PROBLEM DESCRIPTION>
Using the renewable fuels chapter below, decide whether each of these statements agrees with it, answering yes or no and quoting the deciding words exactly.
1. Hydrodeoxygenation shortens the carbon chain by one carbon.
2. The inhibition of the catalyst by CO can be reversed.
3. Isomerization needs a catalyst that has metal sites only.

PROVIDED PASSAGE>
"""
Renewable Fuels Processing Guide
Chapter from the Renewable Fuels Processing Guide.
Triglycerides and fatty acids are converted to paraffinic hydrocarbons via three primary pathways:
1. HYDRODEOXYGENATION (HDO):
R-COOH + 3H2 → R-CH3 + 2H2O
• Removes oxygen as water
• Preserves carbon chain length (C18 fatty acid → C18 paraffin)
• Consumes the most H2 (3 mol H2 per carboxyl group)
• Dominant at high H2 pressure and with CoMo/NiMo catalysts
• Produces water — must manage water in reactor and separator
2. DECARBOXYLATION (DCO):
R-COOH → R-H + CO2
• Removes oxygen as CO2
• Loses one carbon (C18 fatty acid → C17 paraffin)
• Consumes no H2 for the decarboxylation step itself
• Produces CO2 (and CO via reverse water-gas shift)
3. DECARBONYLATION (DCO'):
R-COOH → R-H + CO + H2O
• Removes oxygen as CO and water
• Also loses one carbon
• CO is a temporary catalyst inhibitor (reversible)
Product Carbon Number Signature:
• HDO pathway: even carbon numbers (C16, C18) from C16 and C18 fatty acids
• DCO/DCO' pathway: odd carbon numbers (C15, C17)
• Ratio of even/odd carbons indicates dominant pathway
Additional Reactions:
• ISOMERIZATION: n-paraffins → iso-paraffins (improves cold flow properties)
Requires bifunctional catalyst (metal + acid sites)
Critical for meeting cold flow specs (cloud point, pour point, CFPP)
• CRACKING: C18 → lighter products (naphtha, jet, lighter diesel)
"""
SOURCE INFORMATION>
"""
Simulation summary

Calculations on RhF3(11-20) (R-3c, rhombohedral) (7.3 Å thick film) with BLYP (remark: doubtful: it includes the strain energy of another functional's geometry) yield a surface energy σ of 1.1 J/m².
With DFT (LDA), we obtain for Hf_{Ta} in PbTa3 (Pm-3n, cubic) (1 out of 24) (remark: doubtful) a density of electronic states g(E) within roughly 0.4 eV on either side of the Fermi level of 0.931 states/eV per atom.
Calculations on S_{Cl} in PbClI (Pnma, orthorhombic) (1 out of 8) with DFT-r2SCAN yield a net μ_spin per cell of 1 μB and a largest on-site spin moment of 0.263 μB.
With DFT-r2SCAN, we obtain for neutral Ni_{Si} (site 2 of 2) in NiSi3P4 (I-42m, tetragonal) (32 atoms/cell) an average nearest-neighbor outward relaxation at the defect site of -0.052 Å and a maximum host-atom displacement of 0.065 Å.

Q: What does r²SCAN give for orthorhombic Zr2As2SeS (space group Imm2, No. 44)?
A: The bulk modulus K is 103 GPa.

DFT results

formula	case	method	remark	result
reaction TeO(OH)2(g) + e⁻ → TeO(OH)⁺(g) + OH(g) + 2e⁻	-	CCSD(T)//ωB97X-D3(BJ)	not checked against measurements	thermodynamic threshold energy at 0 K 11.87 eV
OH/H-terminated Si(100)-(2×1) (one of each per dimer, all OH on the same side of the dimer row)	O atom (in a molecule with no bond to the surface; bonded to H and C; donating an H bond to O) of intact adsorbed acetic acid, 0.85 nm⁻² coverage	r²SCAN ΔSCF on r²SCAN+rVV10 geometries	not checked against measurements; at best metastable, as a reacted form is lower	O 1s core-level shift with respect to the O atom bound to H and C in gaseous AcOH -2.04 eV; initial-state part of the O 1s shift (relative to O bonded to H and C in gaseous AcOH) -0.26 eV; final-state (screening) part of the O 1s shift (relative to O bonded to H and C in gaseous AcOH) -1.78 eV
equilibrium in water between reactants [SbF2(OH)2]⁻ + HF and products [SbF3(OH)]⁻ + H2O	-	LC-ωPBE-D3(BJ)/SMD//B3LYP-D4 with no outer waters	not checked against measurements, and ωB97M-V/SMD's mean absolute error on binding constants is 8.1 log units	base-10 logarithm of the equilibrium constant at 25 °C 7.6
amorphous Al2O3 film surface with an areal OH density of 7.2/nm²	imidazole adsorbed, surface cell area 1.11 nm²	r²SCAN+rVV10	one patch of a glass that a learned potential made; the slab has a lower form	nearest-neighbour distance from the molecule's N to surface Al 2.00 angstrom; adsorbate net charge from Bader analysis 0.03 e
the reaction SiHN(CH3)2* → SiN(CH3)2* + H* on Si-terminated C49-TiSi2(021) (axes a < c < b)	-	rev-vdW-DF2	not checked against measurements	energy change of the surface reaction, each species adsorbed on its own -0.32 eV
rutile-structured TiO2 with 2 scandium substituted for titanium and 2 interstitially incorporated lithium per 8 formula units	most favorable arrangement found, C2 symmetry, no external stress	r²SCAN+rVV10	not checked against measurements	average bond length d_av of Ti 1.933 angstrom; minimum first-shell bond length R_min of Ti 1.796 angstrom; effective coordination number (ECoN) of Ti 5.3; maximum atomic displacement of Ti relative to its ideal position 0.36 angstrom; average bond length d_av of Sc 2.106 angstrom; minimum first-shell bond length R_min of Sc 2.066 angstrom
adsorbed TaNCl3 species on the N-terminated (10-11) facet of ε-phase TaN	-	optB88-vdW//rev-vdW-DF2	the same calculation in rev-vdW-DF2 missed its lab check	ΔE_form (ref. Ta(s), HCl(g), NH3(g), H2(g)) -7.64 eV
reaction SiHN(C(CH3)(NCH3))(CH3)* → SiN(C(CH3)(NCH3))(CH3)* + H* on Sc/Si-terminated ScSi(010) (axes c < a < b)	-	harmonic transition-state theory on optB88-vdW//rev-vdW-DF2	the same calculation in rev-vdW-DF2 missed its lab check on barriers; the program warned about an electronic state	log10(k_1/s⁻¹), forward step, T = 200 °C 9.4; log10(k_1/s⁻¹), forward step, T = 300 °C 10.1; log10(k_1/s⁻¹), forward step, T = 400 °C 10.6; common logarithm of the rate constant of the back reaction in s⁻¹ per site, at 300 °C and unit coverages 7.8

First-principles data

Mg<sub>3</sub>Zn<sub>3</sub>SSe<sub>5</sub> [Cm], +0.75% biaxial strain in the (001) plane
functional: r²SCAN
directionally averaged hole effective mass (harmonic mean): 0.418 m₀
ΔE vs. the undeformed cell: 0.899 meV per atom
mean in-plane stress σ<sub>∥</sub> (positive = tensile): 0.832 GPa

Al<sub>2</sub>ScIn<sub>3</sub>N<sub>6</sub> [C2]
functional: PET-MAD-S 1.6 (machine-learned potential)
remark: without LO-TO splitting
top zone-centre optical mode: 693 1/cm

K<sub>2</sub>CoV<sub>2</sub>O<sub>7</sub> [P-42<sub>1</sub>m]
functional: PBE+U
maximum local spin moment: 2.680 μB

Zn2AsBr [R3m, #160]
functional: DFT-LDA
V/N: 23.7 Å³/atom

MgCd<sub>2</sub>S<sub>3</sub> [P6<sub>3</sub>mc], at 3 GPa
functional: DFT-LDA
V/N: 22.8 Å³/atom

Co2PtNi9 [P4/mmm]
functional: SCAN
V/N: 10.9 Å³/atom

TaNiSi [F-43m]
functional: PET-OMat-S (machine-learned potential)
polycrystalline longitudinal elastic wave velocity v<sub>l</sub>: 5.370 km/s
polycrystalline transverse sound velocity: 2.575 km/s
Debye temperature from elastic wave velocities: 348.9 K

Pd<sub>3</sub>AgCu<sub>2</sub>Sn<sub>2</sub> [Pm], +0.8% biaxial strain in the (001) plane
functional: WC
V/N: 15.8 Å³/atom

wurtzite AlN [P63mc], +1.5% biaxial strain in the (0001) plane, other dimensions held
functional: r2SCAN+D3(BJ)
lowest optical phonon frequency at Γ (imaginary shown as negative): 252.7 1/cm
mean high-frequency relative permittivity: 4.234
long-wavelength index of refraction (isotropic average): 2.058
linear birefringence (e-ray index minus o-ray index): 0.041
measured: unstrained AlN (P63mc): electronic permittivity = 4.6, refractive index = 2.1 (infrared)

ordered Sn<sub>0.2</sub>Ge<sub>0.1</sub>Si<sub>0.7</sub> [R3m]
functional: rev-vdW-DF2
calculated energy gap: 0.00 eV

Ni
functional: GGA-PBEsol
C<sub>44</sub>: 152.8 GPa
maximum local spin moment: 0.679 μB
polycrystalline transverse sound velocity: 3.441 km/s
Debye temperature from elastic wave velocities: 523.8 K
measured: C44 = 125 GPa (single crystal, 300 K), ordered moment = 0.6 μB (for Ni, reduced to saturation at 0 K), transverse speed of sound = 3.13 km/s (polycrystal), Debye temperature = 390 K (fcc)

Mo<sub>9</sub>PtCoCu [P4mm]
functional: MACE-MPA-0 (machine-learned potential)
remark: without LO-TO splitting
top zone-centre optical mode: 212 1/cm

First-principles data

Within r²SCAN, the Pb₅In₄Ca (100) surface [Cmmm] is found to have a workfunction of 3.86 eV.
The (10-12) surface of TaC [P63/mmc] was studied in r²SCAN, where its workfunction equals 4.17 eV. Experiment gives TaC (Fm-3m) a work function of 3.8 eV.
## rock-salt GaAs (Fm-3m)
GFN1-xTB (tight binding) results
bulk modulus B: 68 GPa
experiment: GaAs (cubic, F-43m): bulk modulus 75 GPa

## rhombohedral Pt₃CoAl₄ (#146)
PET-OMat-S (machine-learned potential) results
bulk modulus B: 175 GPa

## monoclinic Cd₄S₃Te (#8)
Stillinger-Weber (force field) results
bulk modulus B: 56 GPa

## Cd7HgSe8 (P3m1)
Stillinger-Weber (force field) results
bulk modulus B: 53 GPa

## monoclinic SnTiWTe₆ (#8)
PET-OMat-S (machine-learned potential) results
bulk modulus B: 16 GPa

## orthorhombic hafnium germanate (#30)
MACE-MPA-0 (machine-learned potential) results
remark: doubtful: it relaxed to a cell whose proportions differ from the given one's by over 8%
bulk modulus B: 230 GPa
experiment: HfGeO4 (I41/a): bulk modulus 242 GPa (high-pressure angle-dispersive powder X-ray diffraction)

## Ta3Nb3In2 (Pmm2)
MACE-MPA-0 (machine-learned potential) results
bulk modulus B: 115 GPa

## rock-salt mercuric selenide (#225)
DFT (PBEsol) results
bulk modulus B: 73 GPa
experiment: HgSe (F-43m): bulk modulus 48.3 GPa

## cubic SrSnO3 (Pm-3m)
DFT (PBEsol) results
bulk modulus B: 156 GPa

## monoclinic W₄MoC₅ (#8)
MACE-MPA-0 (machine-learned potential) results
bulk modulus B: 465 GPa

## tetragonal Fe₄Mn (#139)
PET-OMat-S (machine-learned potential) results
bulk modulus B: 165 GPa

## cubic Sc₃BTl (#221)
MACE-MPA-0 (machine-learned potential) results
bulk modulus B: 61 GPa

## orthorhombic PdNi₂ (#71)
MEAM (force field) results
bulk modulus B: 188 GPa

## rhombohedral In₂CN (#166), at the lattice parameters of Sc₂CN
DFT (PBE) results
bulk modulus B: 230 GPa

## cubic scandium monophosphide (#225)
DFT (LDA) results
bulk modulus B: 111 GPa

## tetragonal CaAl₂HfO₆ (#123)
MACE-MPA-0 (machine-learned potential) results
bulk modulus B: 190 GPa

| formula | symmetry | theory | result |
|---|---|---|---|
| rhombohedral Nb$_{2}$Ru$_{3}$Ge$_{2}$ | R3m | r2SCAN with spin–orbit coupling | hole-band spin splitting 0.00 meV; spin-splitting parameter α of the valence band 0.06 eV Å; conduction-band spin splitting 0.00 meV; conduction-band spin-splitting coefficient α 0.05 eV Å |
| tetragonal Na$_{2}$CaBiH | P4/mmm | r2SCAN with spin–orbit coupling | hole-band spin splitting 0.00 meV; spin-splitting parameter α of the valence band 0.00 eV Å; conduction-band spin splitting 0.00 meV; conduction-band spin-splitting coefficient α 0.00 eV Å |
| rhombohedral ZnInGaO$_{4}$ | R3m | r2SCAN with spin–orbit coupling | hole-band spin splitting 0.00 meV; conduction-band spin splitting 0.00 meV |
| RhBr3 | P-31c | r2SCAN with spin–orbit coupling | hole-band spin splitting 0.00 meV; spin-splitting parameter α of the valence band 0.00 eV Å; conduction-band spin splitting 0.00 meV; conduction-band spin-splitting coefficient α 0.00 eV Å |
{"compound": "K interstitial in a-Al3O3N", "system": "charge +1 e, most stable site in each amorphous cell, cell-averaged", "method": "r²SCAN", "remark": "a learned potential made the glass", "Bader charge of K [e]": 0.79, "net spin moment [μB]": 0}
{"compound": "Si", "space_group": "Fd-3m", "system": "Ga on Si's site at the 90° Shockley partial, Burgers vector 1/6⟨112⟩, line along ⟨110⟩, glide plane (111), core structure: glide set, with the double-period reconstruction, one defect per 15.4 Å of line", "method": "r²SCAN", "remark": "this method missed its lab check", "binding energy to the dislocation (positive if they attract, charge -1) [eV]": 0.37}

Computed values

Q: What does r2SCAN+D3(BJ)+SOC give for TaHfN [P4/nmm, No. 129] (remark: doubtful: it includes the strain energy of another functional's geometry)?
A: The heat of formation is -1.27 eV per atom.

Q: What does HSE06 hybrid DFT give for Au4LaBa [P6/mmm, No. 191] (remark: doubtful: it includes the strain energy of another functional's geometry)?
A: The heat of formation is -0.78 eV per atom.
"""
RESPONSE AREA>
1. No: "Preserves carbon chain length"
2. Yes: "CO is a temporary catalyst inhibitor (reversible)"
3. No: "Requires bifunctional catalyst (metal + acid sites)"